What’s interestings about Lys from the books, and House of the Dragon’s subsequent deviation from it, is that the city is said to be the most “Valyrian” of all the Free Cities. The Lyseni people are said to resemble Valyrians, having the same blond hair and lilac eyes that House Targaryen is known for. Of course, in House of the Dragon, Mysaria has dark hair and does not have a similar appearance to any Targaryen we know.

It’s possible that House of the Dragon’s Mysaria is not “ethnically” Lyseni but rather Lyseni in the sense that she was a resident of a pillow house in Lys. It’s also possible that House of the Dragon has just decided to not worry about the appearance of Free City residents so long as they appear sufficiently different from the main characters. 

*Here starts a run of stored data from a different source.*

According to r2SCAN+rVV10, a surface Ru atom (bonded to O and 9 Ru, and to C and Ru of the adsorbate; 1.1 Å below the adsorbate-free surface's top heavy atom; one of 2 alike) beside the adsorbed product of the step Ru(dmbd)(CO)3 → Ru(dmbd)(CO)2* + CO* (dmbd = 2,3-dimethylbutadiene) on Ru(0001) with one hcp-bound O atom per four top-layer Ru atoms (2×2 periodicity) (coverage 0.99 per nm²) (remark: the product may have lower forms) has a d_Ru-O of 2.02 Å, a smallest bond length d(Ru–Ru) of 2.60 Å, a longest Ru–Ru bond of 2.82 Å, a Ru–C(ads) bond length of 2.33 Å and a d(Ru_surf–Ru_ads) of 2.68 Å.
DFT results

Calculations on TaNbWSe₅S [Cm] with r²SCAN+D3(BJ)-ATM (remark: doubtful: it includes the strain energy of another functional's geometry) yield an energy of mixing ΔE_mix (reference states: TaNbWS₆ and TaNbWSe₆, both in space group Cm) of -5.870 meV atom⁻¹.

[r2SCAN] lanthanum tungsten nitride (LaWN₃) in #161: maximum polar-mode LO frequency ω_LO = 825 cm-1
[r2SCAN+U and PBEsol+U] In₃VO₆ in #148: maximum polar-mode LO frequency ω_LO = 636 cm-1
Calculated properties

Q: What does MS2 give for USOCl2 (space group R3m) (remark: doubtful: it includes the strain energy of another functional's geometry)?
A: The ΔH_mix relative to UO2Cl2 (R-3m) and US2Cl2 (R-3m) is 12.24 meV atom⁻¹.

Computed values

Q: What does PBEsol give for Zr$_{3}$RuRh$_{2}$ in P$\bar{3}$m1?
A: The D(E) averaged from about 0.2 eV below to about 0.2 eV above E$_{F}$ is 0.868 states/eV per atom.

Q: What does HSE06 give for a Cd atom occupying an Al lattice site (site 2 of 3) in ordered Ga$_{0.625}$Al$_{0.375}$As$_{0.125}$Sb$_{0.875}$ in Pmm2 (substituted fraction x = 1/6) (remark: doubtful: it includes the strain energy of another functional's geometry)?
A: The energy of substitution is 1.15 eV.

Q: What does PET-OMat-S (machine-learned potential) give for LaGa$_{2}$Si$_{2}$ in P$\bar{3}$m1?
A: The volume per atom is 22.1 Å³/atom.

Task: estimate the HSE06 result for a neutral O interstitial defect in Cd$_{5}$ZnS$_{2}$Te$_{4}$ in P1 (supercell size: 24 atoms).
Answer: computed largest eigenvalue gap in the neighborhood of the Fermi level 1.492 eV and computed energy separation between the highest filled and lowest empty states 1.492 eV

Task: estimate the HISS+SOC result for the (10$\bar{1}$0) AuIn surface in P6$_{3}$/mmc (t$_{film}$ = 3.7 Å) (remark: doubtful).
Answer: D(E) averaged from about 0.2 eV below to about 0.2 eV above E$_{F}$ 0.392 states/eV per atom

Task: estimate the HSE06 result for Mn$_{2}$Co$_{3}$Ge in P$\bar{3}$m1.
Answer: computed bandgap 0.00 eV

Q: What does rev-vdW-DF2 give for the (11-20) surface of GaB3N3P in P3m1 (7.2 Å film)?
A: The conduction band minimum below the vacuum level is 4.10 eV.

Q: What does HSE06 give for the (100) V$_{2}$O$_{3}$ surface in C2/m (t$_{film}$ = 14.9 Å)?
A: The D(E) averaged from about 0.2 eV below to about 0.2 eV above E$_{F}$ is 0.207 states/eV per atom.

Simulation summary

Calculations on a neutral Pd-on-Si antisite (next to 4 Pd and 5 Pt) in PtPdSi in Amm2 (36-atom cell) with r²SCAN+rVV10 yield a density of states within about 0.4 eV of the Fermi energy of 0.316 states/eV per atom.
Calculations on cubic perovskite LiBaF3 with DFT (r2SCAN) yield a CBM effective mass of 0.60 m_e.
Calculated properties

MgCd3Te4 (P-43m) was studied in PBE+D3 (remark: doubtful: it includes the strain energy of another functional's geometry), where its energy of mixing from CdTe and MgTe in the F-43m structure equals -0.307 meV/atom.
- Bi2O2Se in I4/mmm, using the r²SCAN-relaxed structure: GGA-PBEsol (remark: on the structure from r²SCAN) high-frequency dielectric constant 12.9; vs experiment: electronic permittivity 13.3 (single crystal, in the basal plane, infrared reflectivity fit)
- TlCl in Pm-3m, on the r2SCAN+rVV10 structure: HSE (remark: on the structure from r²SCAN+rVV10) high-frequency dielectric constant 4.96; vs experiment: electronic permittivity 5.1 (CsCl type, infrared reflectivity oscillator fit)
- weissbergite (TlSbS2) in P-1, based on the r²SCAN-rVV10 crystal structure: GGA-PBEsol (remark: on the structure from r²SCAN+rVV10) high-frequency dielectric constant 10.8; vs experiment: electronic permittivity 10.732 (300 K, refractive index dispersion)
- Sr(NO3)2 in Pa-3: HSE high-frequency dielectric constant 2.35; vs experiment: electronic permittivity 2.46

Simulation summary

r2SCAN meta-GGA predicts that ordered Hf₀.₅Zr₀.₅O₂ (Pc) (biaxial ε_∥ = +1%, (001) plane) has a volume of 11.4 Å³/atom.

Computed values

We ran r2SCAN on Ni in hcp Ru at the symmetric tilt grain boundary with boundary plane (10-12) and rotation axis [1-210] (solute on the Ru site 1.9 Å away from the interface plane, boundary area of 0.69 nm² per solute atom) (remark: this method missed its lab check) and found that its dopant or impurity segregation energy, bulk Ru substitutional site as zero (negative if trapped) is -0.21 eV.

Crystal  Space group  Case  Theory  Remark  Result
orthorhombic In4SnTe7  Pmn2_1  (110) surface  r²SCAN+rVV10  perhaps lowered by a distortion  specific surface energy 0.37 J/m^2
monoclinic Nb3SBr6Cl  Cm  -  r²SCAN+rVV10  -  net magnetic moment μ 0.00 μ_B/atom
monoclinic ZnScGaO4  P2/m  -  r2SCAN meta-GGA  without LO-TO splitting  maximum zone-center phonon frequency (no LO-TO splitting) 668 cm^-1
Hf3ZrO  P-1  (2-11) surface  r2SCAN meta-GGA  -  work function φ 3.42 eV
Mn3Zn11  Cmmm  -  r2SCAN meta-GGA  -  largest atomic magnetic moment 3.57 μ_B; spontaneous magnetization 0.00 T; modulus of the electron spin polarization P(E_F) 0.00 %; magnetic energy difference ΔE = E_other − E_FM (lowest-energy other order) -33 meV per magnetic atom
Cu3In2GaSe6  C2  -  r2SCAN meta-GGA  -  ρ 5.65 g/cm^3; E_hull (compound itself excluded from the hull) 4 meV per atom; atomization energy per atom 3.43 eV atom⁻¹
half-Heusler YPdSb  F-43m  -  r²SCAN+rVV10  -  calculated band gap 0.28 eV
tetragonal CuCdAuSiTe4  I-4  (001) surface  r²SCAN+rVV10  -  specific surface energy 0.47 J/m^2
DFT results

[r2SCAN+rVV10//rev-vdW-DF2] the reaction Al(N(CH3)2)2(EtCp)* → Al(N(CH3)2)(EtCp)* + N(CH3)2* on Al-terminated RuAl(100) (remark: the same calculation in rev-vdW-DF2 missed its lab check): activation barrier from the adsorbed reactant = 1.00 eV, energy of the transition state relative to the gas-phase reactant = -2.27 eV
[RPBE//rev-vdW-DF2] the reaction CH3CCHC* → CH2CCHC* + H* on Ru(10-11): activation barrier from the adsorbed reactant = 0.51 eV
[r2SCAN+rVV10//rev-vdW-DF2] surface reaction MoO₂Cl₂_ads → MoO₂Cl_ads + Cl_ads on Mo(110) with 7.1 × 10¹⁴ cm⁻² of preadsorbed CH₃, 1.12 nm² cell (remark: the same calculation in rev-vdW-DF2 missed its lab check on clean surfaces' barriers; the layer rearranges into a higher form than its reference, and a lower one may exist): activation barrier from the adsorbed reactant = 0.19 eV, energy of the transition state relative to the gas-phase reactant = -3.17 eV, energy of the transition state less that on the clean surface, both relative to the gas = 1.88 eV
[rev-vdW-DF2] SiH₂Cl* → SiH₂* + Cl* on the Si-terminated CoSi₂(111) surface (remark: this method missed its lab check): activation barrier from the adsorbed reactant = 0.23 eV
[RPBE//rev-vdW-DF2] the reaction Rh(cyclo[CH2CHCHCHCHCH])(MeCp)* → Rh(MeCp)* + cyclo[CH2CHCHCHCHCH]* on Rh(211) (remark: a bond is so stretched that an adsorbate may be little more than its pieces): activation barrier from the adsorbed reactant = 0.31 eV
[rev-vdW-DF2] elementary step *CH₃C(O)CHC(CH₂)O → *CH₂C(O)CHC(CH₂)O + *H on the Ni/Si-terminated (010) facet of NiSi in the cell setting with b < a < c (remark: this method missed its lab check): activation barrier from the adsorbed reactant = 0.89 eV
[rev-vdW-DF2] elementary step Ir(cyclo[C(CH₂)CHCHCHCH])(COD)* → Ir(COD)* + cyclo[C(CH₂)CHCHCHCH]* over Ir(211), cod: 1,5-cyclooctadiene (remark: this method missed its lab check): activation barrier from the adsorbed reactant = 0.37 eV
[optB88-vdW//rev-vdW-DF2] CH₃CH₂CHC* → CH₃CHCHC* + H* on Si-terminated TiSi(210) (b < c < a) (remark: the same calculation in rev-vdW-DF2 missed its lab check): activation barrier from the adsorbed reactant = 0.44 eV
[rev-vdW-DF2] reaction CH* → C* + H* on Si-terminated MnP-type RhSi(011) (axes b < a < c) (remark: this method missed its lab check): activation barrier from the adsorbed reactant = 1.45 eV
[rev-vdW-DF2] the reaction Ti(N(CH3)2)Cl* → TiCl* + N(CH3)2* on Si-terminated C49-TiSi2(021) (axes a < c < b) (remark: this method missed its lab check): activation barrier from the adsorbed reactant = 0.29 eV
[optB88-vdW//rev-vdW-DF2] TiHNCl(a) → TiHN(a) + Cl(a) on TiN(100)-N/Ti (remark: the same calculation in rev-vdW-DF2 missed its lab check): activation barrier from the adsorbed reactant = 1.33 eV
[RPBE//rev-vdW-DF2] the reaction Al(N(CH3)2)3F* → Al(N(CH3)2)3* + F* on Al-terminated Al3Ti(110): activation barrier from the adsorbed reactant = 0.43 eV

Why is Mysaria The White Worm?

In George R.R. Martin’s continuity, Mysaria is known to her enemies as “Lady Misery, the White Worm.” The white worm aspect seems to derive from her extremely pale, milky Valyrian skin. Since Mysaria’s appearance has changed a bit for the TV show, the “White Worm” designation is probably just an unassuming code name on Otto Hightower’s part. Or it could refer to her penchant for wearing white robes.

In any case, Lady Mysaria is set to play a fairly major role in the wars to come. As evidenced by her time working for Otto, she is very adapt in the arts of espionage and sabotage. With Otto now fired and off the board, someone else will have to step forward and put Mysaria’s talents to good use.